Equivariant Sparse Autoencoders: Mechanistic Interpretability of Neural Networks on Symmetric Data

📝 Abstract

Machine learning (ML) models achieve remarkable performance but remain hard to interpret due to their scale and complexity. This is an important obstacle in trusting such models and potentially deriving novel insights on phenomena ML models operate on.
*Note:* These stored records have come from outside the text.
Simulation summary

Calculations on a neutral Si vacancy in SiC (I-4m2) (under +1% of biaxial strain in the (001) plane, 32-atom cell, Si-rich) with SevenNet-0 (machine-learned potential) yield a formation enthalpy of 7.76 eV.
With r2SCAN+D3(BJ), we obtain for the (010) surface plane of α-gallium (d_slab = 15.5 Å) (remark: doubtful) a D(E) averaged from about 0.2 eV below to about 0.2 eV above EF of 0.496 states/eV per atom.
With PET-OMAD-S (machine-learned potential), we obtain for TiMo3N4 (P-3m1, No. 164) a ΔHf of -0.92 eV atom⁻¹.
With PET-MAD-S 1.6 (machine-learned potential), we obtain for MgSiN2 (R-3m) a ΔHf of -1.11 eV atom⁻¹.
Calculations on α-germanium nitride with LDA (remark: doubtful: it includes the strain energy of another functional's geometry) yield a ΔHf of -0.33 eV atom⁻¹. In experiments on Ge3N4 (phase not stated), the formation enthalpy is -15.7 kcal/mol (298 K).
Calculations on an atomically thin sheet of Sb4SeS5 (Cm, No. 8) (1 layer thick) with r2SCAN+D4 (remark: doubtful) yield an ionization energy of 5.72 eV.
With MACE-MPA-0 (machine-learned potential), we obtain for the (010) surface of Y2ScInN4 (Cm) (5.1 Å film) a surface energy σ of 2.03 J m⁻².
Calculations on an atomically thin sheet of ZrPtP2F2 (Pm, No. 6) (2-layer-thick film) with PBE+D3(BJ) yield an average distance from each atom to its closest neighbor of 2.155 angstrom and an out-of-plane distance between the outermost atoms of 10.99 angstrom.
With HSE03, we obtain for neutral V_Te (site 1 of 6) in a sheet of Bi3SbTe6 (supercell size: 20 atoms) an ionization energy of 5.00 eV.
Calculations on the (100) surface of B11 ZrAg (P4/nmm) (3.4 Å film) with PBEsol yield an average distance from each atom to its closest neighbor of 2.807 angstrom, a distance between the top and bottom atomic planes of the slab of 1.805 angstrom and a separation of the closest pair of atoms of 2.779 angstrom.
With LDA, we obtain for an atomically thin sheet of titanium ditelluride (TiTe2) (R3m, No. 160) (4-layer-thick film) (remark: doubtful) a vacuum work function of 5.38 eV. As measured, TiTe2 (1T-CdI2 type, P-3m1) has a work function of 5.5 eV ((001) face, very-low-energy electron diffraction).
Calculations on the (110) surface plane of magnesium telluride (MgTe) (F-43m, No. 216) (d_slab = 4.6 Å) with HSE06@PBE yield a theoretical min. direct gap of 3.627 eV. In experiments on bulk MgTe (F-43m), the band gap is 3.5 eV (quoted in the Experimental column of Table 1).
Calculations on the (11-20) surface plane of HfSiC2 (R3m, No. 160) (d_slab = 9.8 Å) with PBEsol yield an ionization energy of 3.78 eV.
Calculations on neutral Nb_Ta in VTaNbC3 (P-1, No. 2) (supercell size: 24 atoms) with PBEsol yield a D(E) averaged from about 0.4 eV below to about 0.4 eV above EF of 0.399 states/eV per atom.
Calculations on B2 NiAl (Pm-3m) with PBEsol yield a cell parameter a of 2.862 angstrom, a density ρ of 6.066 g/cm^3, an average distance from each atom to its closest neighbor of 2.479 angstrom and a separation of the closest pair of atoms of 2.479 angstrom. In the lab, it shows a = 2.887 Å (B2 (CsCl type), stoichiometric) and a density of 5.9 g/cm³ (298 K).
Calculations on In_Cd in a sheet of cadmium chloride (CdCl2) (25% In doping) with PBEsol yield an out-of-plane distance between the outermost atoms of 2.926 angstrom, a ⟨d⟩ from the doped site to its 6 NNs of 2.749 angstrom and an areal strain based on area per atom of 2.616 %.
Calculations on the (100) surface plane of CoCu (C2/m, No. 12) (d_slab = 8.2 Å) with PBE yield an average distance from each atom to its closest neighbor of 2.443 angstrom, a distance between the top and bottom atomic planes of the slab of 6.345 angstrom and a separation of the closest pair of atoms of 2.375 angstrom.
With LDA, we obtain for the (100) surface plane of SrPd2P2 (I4/mmm, No. 139) (d_slab = 6.3 Å) (remark: doubtful) a D(E) averaged from about 0.2 eV below to about 0.2 eV above EF of 0.480 states/eV per atom.
With PET-OMAD-S+D3(BJ) (machine-learned potential), we obtain for neutral V_S (site 2 of 2) in Zn2Hg2S3Se (Pmm2, No. 25) (32-atom supercell, referenced to the pure elements) a formation enthalpy of 1.84 eV.
Calculations on the (010) surface plane of Mn2Fe3 (Fmmm, No. 69) (d_slab = 5.9 Å) with PBEsol (remark: doubtful) yield a net spin moment of 1.78 μ_B/atom.
Calculations on SnGeSeS3 (Pm, No. 6) with PBE+D3(BJ) yield an E_mix (ref. SnGeSe4 and SnGeS4, both P2/m) of 3.736 meV per atom.
Calculations on Ni2GaBi (Pmc21, No. 26) with RPBE yield a D(E) averaged from about 0.2 eV below to about 0.2 eV above EF of 0.343 states/eV per atom.
With r²SCAN, we obtain for neutral V_O (site 1 of 4) in YScSi2O7 (C2, No. 5) (supercell size: 33 atoms) a largest displacement of a host atom of 0.349 angstrom.
With PBEsol, we obtain for Cu_Cd in B1 cadmium sulfide (1 of 16 replaced) a ΔE_sub of 1.36 eV.
With LDA, we obtain for P_S in magnesium cobalt sulfide (MgCo2S4) (Fd-3m, No. 227) (1 of 16 replaced) (remark: doubtful) a total spin magnetic moment of the cell of 0.406 μB and a largest single-site spin moment (m_max) of 0.080 μB.
With PBE, we obtain for CdMgZn3O5 (Cm, No. 8) a ΔHf of -1.55 eV atom⁻¹.
With PBEsol, we obtain for a (001) thin film of indium (In) (about 12 Å thick, with silver in place of the outermost indium) (remark: doubtful) a D(E) averaged from about 0.2 eV below to about 0.2 eV above EF of 0.318 states/eV per atom.
Calculations on In_W in a sheet of WMoS4 (1 of 6 replaced) with PBE (remark: doubtful: the moment doesn't fit the electron count, so bands are partly filled on this k-mesh) yield a total spin magnetic moment of the cell of 1.495 μB and a largest single-site spin moment (m_max) of 0.194 μB.
With RPBE, we obtain for fluorite-type cobalt disilicide (remark: doubtful: it includes the strain energy of another functional's geometry) a ΔHf of -0.35 eV atom⁻¹. Experimentally, it has a formation enthalpy of -24.6 kcal/mol (298 K).
Calculations on Li2TaNbO6 (R-3, No. 148) with PBE (remark: doubtful: the cell's symmetry or starting geometry may have kept it from a lower structure) yield an average distance from each atom to its closest neighbor of 1.998 angstrom and a separation of the closest pair of atoms of 1.995 angstrom.
Calculations on a neutral Sn-on-Si antisite (site 2 of 2) in SnSi2Ge3 (P3m1) (24-atom cell) with r²SCAN yield a D(E) averaged from about 0.4 eV below to about 0.4 eV above EF of 0.051 states/eV per atom.
Calculations on AsP (R3m, No. 160) with r2SCAN+rVV10 yield a V/N of 19.1 Å3/atom.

Mechanistic interpretability methods such as sparse autoencoders (SAEs) can identify interpretable components inside ML models, but suffer from unidentifiability: different explanations can fit equally well without necessarily being faithful to the underlying model.

We show that aligning explanations with data symmetries is a promising solution. We extend the Linear Representation Hypothesis, the theory behind SAEs, to account for symmetries. This motivates our design of Equivariant SAEs with symmetry-aware priors that can (1) avoid the pitfalls of existing SAEs on symmetric data and (2) discover features more useful for downstream tasks across different architectures.

⚙️ Installation

  1. Create and activate a virtual environment:
python -m venv equivariant-sae
source equivariant-sae/bin/activate  # On Windows: equivariant-sae\Scripts\activate
  1. Install the required packages:
pip install torch torchvision torchaudio numpy pandas matplotlib opencv-python scikit-learn xgboost scipy tqdm overcomplete galaxy_datasets
  1. Unzip the Shapes probing datasets:
unzip probe_datasets.zip
unzip probe_datasets_224.zip

🔬 Reproducing Results

Toy Model

See 01_toy_model.ipynb for the toy model experiments.


Shapes Dataset

Datasets

The image dataset to train SAEs on is created when the training script is run. The probe datasets for the 180 tasks are placed in the probe_datasets folder and are automatically loaded by the probing script.

Training SAEs

Set --ae-architecture to one of cnn, mlp, or vit.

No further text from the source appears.